AT&T, Verizon, Google May Be Winners in U.S. Broadband Plan
Mobile-phone companies led by AT&T and Verizon Wireless may be the biggest winners from a U.S. plan for more high-speed Internet service.
The two largest wireless companies, as well as No. 3 and No. 4 providers Sprint Nextel and Deutsche-Telekom AG's T- Mobile unit, would benefit from proposals to make more airwaves available, analysts said. Builders of communications towers, those laying lines to the new towers, and Internet companies reaping more traffic also may profit. The Federal Communications Commission's plan to expand high-speed Internet service, or broadband, is due to Congress by March 17. The agency will publicly preview its proposals in Washington tomorrow.
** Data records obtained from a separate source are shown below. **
Calculated properties

[PBEsol] TaNb3 in Cmcm: bulk modulus = 190 GPa
[MACE-MPA-0 (machine-learned potential)] AuIr3 in R-3m, no. 166: bulk modulus = 284 GPa
[rev-vdW-DF2] PdSrTe in P-6m2, no. 187: bulk modulus = 57 GPa
[PET-MAD-S 1.6+D3(BJ) (machine-learned potential)] AgLiTeBr6 in R3, no. 146: bulk modulus = 16 GPa
[PBEsol] Cu3Co3La3Ca2Li in C2, no. 5: bulk modulus = 48 GPa
[PBEsol] SnBe2SiP4 in I-4, no. 82: bulk modulus = 87 GPa
[PBEsol] In3Al3P4As2 in P3m1, no. 156: bulk modulus = 71 GPa
[PBEsol] NaGaAsH in P3m1: bulk modulus = 35 GPa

1. α-CsCl: SevenNet-l3i5 (machine-learned potential) energy relative to the rocksalt structure 50.33 meV/atom
2. GeSe (space group P6_3/mmc, #194): SCAN (remark: doubtful: it includes the strain energy of another functional's geometry) energy relative to the rocksalt structure 81.11 meV/atom
3. zincblende ZrC (space group F-43m, #216): DFT (PBEsol) energy relative to the rocksalt structure 713.5 meV/atom
4. h-MgO (space group P6_3/mmc, #194): DFT (PBE) (remark: doubtful: it includes the strain energy of another functional's geometry) energy relative to the rocksalt structure 38.64 meV/atom
5. GeTe (space group F-43m, #216): PET-OMat-S (machine-learned potential) (remark: doubtful: it includes the strain energy of another functional's geometry) energy relative to the rocksalt structure 243.1 meV/atom
6. YP (space group P6_3/mmc, #194): DFT (r2SCAN) (remark: doubtful: it includes the strain energy of another functional's geometry) energy relative to the rocksalt structure 246.5 meV/atom
7. WC-type NbN (space group P-6m2): DFT-LDA (remark: doubtful: it includes the strain energy of another functional's geometry) energy relative to the rocksalt structure -165.0 meV/atom
8. zincblende MgSe (space group F-43m, #216): rSCAN energy relative to the rocksalt structure -14.81 meV/atom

More airways for mobile use of the Web will be "a core goal," FCC Chairman Julius Genachowski said in a Feb. 24 speech. "More spectrum from the FCC can only be good" for wireless carriers, said Paul Gallant, a Washington-based analyst with Concept Capital's Washington Research Group, in an interview. "It's hard to tell which mobile phone companies will benefit most, since it's hard to predict the outcome of auctions that will be used to allocate newly available airwaves." The broadband plan will set broad policy rather than imposing new regulations, Chairman Genachowski said in an interview March 2. He said the document will spawn "a significant number of rulemakings," the months-long proceedings the FCC uses to make policy.